__Task description__
Set every record down again, identical to the original.

[Dataset entries]
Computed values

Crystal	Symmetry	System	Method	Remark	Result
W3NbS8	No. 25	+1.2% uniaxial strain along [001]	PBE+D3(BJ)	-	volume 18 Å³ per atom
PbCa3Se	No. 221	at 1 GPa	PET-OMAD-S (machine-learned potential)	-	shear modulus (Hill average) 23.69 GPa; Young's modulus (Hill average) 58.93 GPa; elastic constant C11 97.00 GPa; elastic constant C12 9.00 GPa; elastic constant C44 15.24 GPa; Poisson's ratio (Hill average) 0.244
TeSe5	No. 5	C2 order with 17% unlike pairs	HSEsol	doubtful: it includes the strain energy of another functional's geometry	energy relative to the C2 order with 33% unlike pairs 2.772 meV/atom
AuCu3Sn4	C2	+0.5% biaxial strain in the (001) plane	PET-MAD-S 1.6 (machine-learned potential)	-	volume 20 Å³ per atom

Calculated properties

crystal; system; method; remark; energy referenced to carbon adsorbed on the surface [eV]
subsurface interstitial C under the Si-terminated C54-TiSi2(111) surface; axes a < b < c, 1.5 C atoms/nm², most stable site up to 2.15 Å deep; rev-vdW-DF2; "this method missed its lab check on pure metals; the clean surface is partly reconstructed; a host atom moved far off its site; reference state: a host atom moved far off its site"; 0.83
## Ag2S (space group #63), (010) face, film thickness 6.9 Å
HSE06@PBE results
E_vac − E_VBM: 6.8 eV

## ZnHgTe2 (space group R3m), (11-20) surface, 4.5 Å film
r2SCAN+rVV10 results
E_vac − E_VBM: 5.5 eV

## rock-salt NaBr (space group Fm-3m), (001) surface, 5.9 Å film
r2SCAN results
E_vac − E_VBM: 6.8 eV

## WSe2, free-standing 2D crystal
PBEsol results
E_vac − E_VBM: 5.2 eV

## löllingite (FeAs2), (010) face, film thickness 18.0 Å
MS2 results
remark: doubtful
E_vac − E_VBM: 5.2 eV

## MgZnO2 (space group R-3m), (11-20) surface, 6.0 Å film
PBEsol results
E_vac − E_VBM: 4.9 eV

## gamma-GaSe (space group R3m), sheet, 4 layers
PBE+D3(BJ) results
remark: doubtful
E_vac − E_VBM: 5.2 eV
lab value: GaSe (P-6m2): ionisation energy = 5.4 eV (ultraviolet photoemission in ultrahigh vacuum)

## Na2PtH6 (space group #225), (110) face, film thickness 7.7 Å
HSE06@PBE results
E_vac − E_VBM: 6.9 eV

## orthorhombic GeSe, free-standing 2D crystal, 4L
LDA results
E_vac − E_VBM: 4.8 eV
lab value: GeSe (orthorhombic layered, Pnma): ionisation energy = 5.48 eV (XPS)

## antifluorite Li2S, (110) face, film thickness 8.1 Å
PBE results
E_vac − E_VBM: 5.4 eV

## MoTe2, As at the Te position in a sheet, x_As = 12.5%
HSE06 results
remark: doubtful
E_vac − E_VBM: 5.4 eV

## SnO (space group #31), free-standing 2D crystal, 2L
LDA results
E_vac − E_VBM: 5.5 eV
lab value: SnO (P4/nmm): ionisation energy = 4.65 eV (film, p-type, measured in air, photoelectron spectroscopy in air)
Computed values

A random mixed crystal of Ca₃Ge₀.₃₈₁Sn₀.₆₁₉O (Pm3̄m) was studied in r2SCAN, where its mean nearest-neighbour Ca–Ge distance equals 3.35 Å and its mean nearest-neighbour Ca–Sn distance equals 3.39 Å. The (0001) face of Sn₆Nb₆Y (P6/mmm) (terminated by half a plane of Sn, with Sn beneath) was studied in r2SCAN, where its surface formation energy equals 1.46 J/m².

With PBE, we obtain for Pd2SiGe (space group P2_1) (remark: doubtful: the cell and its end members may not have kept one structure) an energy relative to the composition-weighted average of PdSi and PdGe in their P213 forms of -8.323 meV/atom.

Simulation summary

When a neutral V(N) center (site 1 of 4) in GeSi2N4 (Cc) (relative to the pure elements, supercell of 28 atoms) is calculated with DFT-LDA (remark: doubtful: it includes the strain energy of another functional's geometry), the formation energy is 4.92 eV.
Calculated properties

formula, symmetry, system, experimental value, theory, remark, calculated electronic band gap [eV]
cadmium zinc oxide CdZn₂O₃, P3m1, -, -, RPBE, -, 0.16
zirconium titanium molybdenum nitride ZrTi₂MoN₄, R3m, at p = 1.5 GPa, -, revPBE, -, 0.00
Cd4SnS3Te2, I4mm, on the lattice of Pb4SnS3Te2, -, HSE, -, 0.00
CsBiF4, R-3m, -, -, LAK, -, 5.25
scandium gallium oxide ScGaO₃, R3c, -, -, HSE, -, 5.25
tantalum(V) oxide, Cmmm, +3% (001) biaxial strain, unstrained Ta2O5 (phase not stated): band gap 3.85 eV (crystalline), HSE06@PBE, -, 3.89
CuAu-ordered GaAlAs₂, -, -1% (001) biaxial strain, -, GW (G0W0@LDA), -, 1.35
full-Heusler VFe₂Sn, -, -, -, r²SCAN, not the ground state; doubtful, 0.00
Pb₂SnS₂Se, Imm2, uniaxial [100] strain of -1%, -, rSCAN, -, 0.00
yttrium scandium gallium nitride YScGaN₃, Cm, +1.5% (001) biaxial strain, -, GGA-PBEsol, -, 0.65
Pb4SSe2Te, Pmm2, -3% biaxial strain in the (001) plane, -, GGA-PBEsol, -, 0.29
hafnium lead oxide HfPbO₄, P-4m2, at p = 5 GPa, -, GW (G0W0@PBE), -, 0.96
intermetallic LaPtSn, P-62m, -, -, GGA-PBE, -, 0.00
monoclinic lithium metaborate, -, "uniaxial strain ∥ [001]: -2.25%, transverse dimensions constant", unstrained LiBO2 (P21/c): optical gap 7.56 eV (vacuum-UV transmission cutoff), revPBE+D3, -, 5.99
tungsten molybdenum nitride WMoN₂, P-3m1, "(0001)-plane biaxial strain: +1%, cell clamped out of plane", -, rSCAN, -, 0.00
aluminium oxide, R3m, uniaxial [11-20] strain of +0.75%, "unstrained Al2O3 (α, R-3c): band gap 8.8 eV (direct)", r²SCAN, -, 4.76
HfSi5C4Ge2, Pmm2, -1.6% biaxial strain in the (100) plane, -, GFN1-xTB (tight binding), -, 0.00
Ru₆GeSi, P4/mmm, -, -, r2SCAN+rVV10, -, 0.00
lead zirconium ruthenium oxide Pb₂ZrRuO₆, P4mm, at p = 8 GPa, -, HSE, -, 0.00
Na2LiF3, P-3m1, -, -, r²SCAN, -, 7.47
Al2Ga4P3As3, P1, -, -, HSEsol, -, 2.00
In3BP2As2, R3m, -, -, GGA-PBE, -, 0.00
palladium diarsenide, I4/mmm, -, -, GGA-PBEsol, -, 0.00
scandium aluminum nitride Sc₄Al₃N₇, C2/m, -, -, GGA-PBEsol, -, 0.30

__Answer for this exercise__
Computed values

Crystal	Symmetry	System	Method	Remark	Result
W3NbS8	No. 25	+1.2% uniaxial strain along [001]	PBE+D3(BJ)	-	volume 18 Å³ per atom
PbCa3Se	No. 221	at 1 GPa	PET-OMAD-S (machine-learned potential)	-	shear modulus (Hill average) 23.69 GPa; Young's modulus (Hill average) 58.93 GPa; elastic constant C11 97.00 GPa; elastic constant C12 9.00 GPa; elastic constant C44 15.24 GPa; Poisson's ratio (Hill average) 0.244
TeSe5	No. 5	C2 order with 17% unlike pairs	HSEsol	doubtful: it includes the strain energy of another functional's geometry	energy relative to the C2 order with 33% unlike pairs 2.772 meV/atom
AuCu3Sn4	C2	+0.5% biaxial strain in the (001) plane	PET-MAD-S 1.6 (machine-learned potential)	-	volume 20 Å³ per atom

Calculated properties

crystal; system; method; remark; energy referenced to carbon adsorbed on the surface [eV]
subsurface interstitial C under the Si-terminated C54-TiSi2(111) surface; axes a < b < c, 1.5 C atoms/nm², most stable site up to 2.15 Å deep; rev-vdW-DF2; "this method missed its lab check on pure metals; the clean surface is partly reconstructed; a host atom moved far off its site; reference state: a host atom moved far off its site"; 0.83
## Ag2S (space group #63), (010) face, film thickness 6.9 Å
HSE06@PBE results
E_vac − E_VBM: 6.8 eV

## ZnHgTe2 (space group R3m), (11-20) surface, 4.5 Å film
r2SCAN+rVV10 results
E_vac − E_VBM: 5.5 eV

## rock-salt NaBr (space group Fm-3m), (001) surface, 5.9 Å film
r2SCAN results
E_vac − E_VBM: 6.8 eV

## WSe2, free-standing 2D crystal
PBEsol results
E_vac − E_VBM: 5.2 eV

## löllingite (FeAs2), (010) face, film thickness 18.0 Å
MS2 results
remark: doubtful
E_vac − E_VBM: 5.2 eV

## MgZnO2 (space group R-3m), (11-20) surface, 6.0 Å film
PBEsol results
E_vac − E_VBM: 4.9 eV

## gamma-GaSe (space group R3m), sheet, 4 layers
PBE+D3(BJ) results
remark: doubtful
E_vac − E_VBM: 5.2 eV
lab value: GaSe (P-6m2): ionisation energy = 5.4 eV (ultraviolet photoemission in ultrahigh vacuum)

## Na2PtH6 (space group #225), (110) face, film thickness 7.7 Å
HSE06@PBE results
E_vac − E_VBM: 6.9 eV

## orthorhombic GeSe, free-standing 2D crystal, 4L
LDA results
E_vac − E_VBM: 4.8 eV
lab value: GeSe (orthorhombic layered, Pnma): ionisation energy = 5.48 eV (XPS)

## antifluorite Li2S, (110) face, film thickness 8.1 Å
PBE results
E_vac − E_VBM: 5.4 eV

## MoTe2, As at the Te position in a sheet, x_As = 12.5%
HSE06 results
remark: doubtful
E_vac − E_VBM: 5.4 eV

## SnO (space group #31), free-standing 2D crystal, 2L
LDA results
E_vac − E_VBM: 5.5 eV
lab value: SnO (P4/nmm): ionisation energy = 4.65 eV (film, p-type, measured in air, photoelectron spectroscopy in air)
Computed values

A random mixed crystal of Ca₃Ge₀.₃₈₁Sn₀.₆₁₉O (Pm3̄m) was studied in r2SCAN, where its mean nearest-neighbour Ca–Ge distance equals 3.35 Å and its mean nearest-neighbour Ca–Sn distance equals 3.39 Å. The (0001) face of Sn₆Nb₆Y (P6/mmm) (terminated by half a plane of Sn, with Sn beneath) was studied in r2SCAN, where its surface formation energy equals 1.46 J/m².

With PBE, we obtain for Pd2SiGe (space group P2_1) (remark: doubtful: the cell and its end members may not have kept one structure) an energy relative to the composition-weighted average of PdSi and PdGe in their P213 forms of -8.323 meV/atom.

Simulation summary

When a neutral V(N) center (site 1 of 4) in GeSi2N4 (Cc) (relative to the pure elements, supercell of 28 atoms) is calculated with DFT-LDA (remark: doubtful: it includes the strain energy of another functional's geometry), the formation energy is 4.92 eV.
Calculated properties

formula, symmetry, system, experimental value, theory, remark, calculated electronic band gap [eV]
cadmium zinc oxide CdZn₂O₃, P3m1, -, -, RPBE, -, 0.16
zirconium titanium molybdenum nitride ZrTi₂MoN₄, R3m, at p = 1.5 GPa, -, revPBE, -, 0.00
Cd4SnS3Te2, I4mm, on the lattice of Pb4SnS3Te2, -, HSE, -, 0.00
CsBiF4, R-3m, -, -, LAK, -, 5.25
scandium gallium oxide ScGaO₃, R3c, -, -, HSE, -, 5.25
tantalum(V) oxide, Cmmm, +3% (001) biaxial strain, unstrained Ta2O5 (phase not stated): band gap 3.85 eV (crystalline), HSE06@PBE, -, 3.89
CuAu-ordered GaAlAs₂, -, -1% (001) biaxial strain, -, GW (G0W0@LDA), -, 1.35
full-Heusler VFe₂Sn, -, -, -, r²SCAN, not the ground state; doubtful, 0.00
Pb₂SnS₂Se, Imm2, uniaxial [100] strain of -1%, -, rSCAN, -, 0.00
yttrium scandium gallium nitride YScGaN₃, Cm, +1.5% (001) biaxial strain, -, GGA-PBEsol, -, 0.65
Pb4SSe2Te, Pmm2, -3% biaxial strain in the (001) plane, -, GGA-PBEsol, -, 0.29
hafnium lead oxide HfPbO₄, P-4m2, at p = 5 GPa, -, GW (G0W0@PBE), -, 0.96
intermetallic LaPtSn, P-62m, -, -, GGA-PBE, -, 0.00
monoclinic lithium metaborate, -, "uniaxial strain ∥ [001]: -2.25%, transverse dimensions constant", unstrained LiBO2 (P21/c): optical gap 7.56 eV (vacuum-UV transmission cutoff), revPBE+D3, -, 5.99
tungsten molybdenum nitride WMoN₂, P-3m1, "(0001)-plane biaxial strain: +1%, cell clamped out of plane", -, rSCAN, -, 0.00
aluminium oxide, R3m, uniaxial [11-20] strain of +0.75%, "unstrained Al2O3 (α, R-3c): band gap 8.8 eV (direct)", r²SCAN, -, 4.76
HfSi5C4Ge2, Pmm2, -1.6% biaxial strain in the (100) plane, -, GFN1-xTB (tight binding), -, 0.00
Ru₆GeSi, P4/mmm, -, -, r2SCAN+rVV10, -, 0.00
lead zirconium ruthenium oxide Pb₂ZrRuO₆, P4mm, at p = 8 GPa, -, HSE, -, 0.00
Na2LiF3, P-3m1, -, -, r²SCAN, -, 7.47
Al2Ga4P3As3, P1, -, -, HSEsol, -, 2.00
In3BP2As2, R3m, -, -, GGA-PBE, -, 0.00
palladium diarsenide, I4/mmm, -, -, GGA-PBEsol, -, 0.00
scandium aluminum nitride Sc₄Al₃N₇, C2/m, -, -, GGA-PBEsol, -, 0.30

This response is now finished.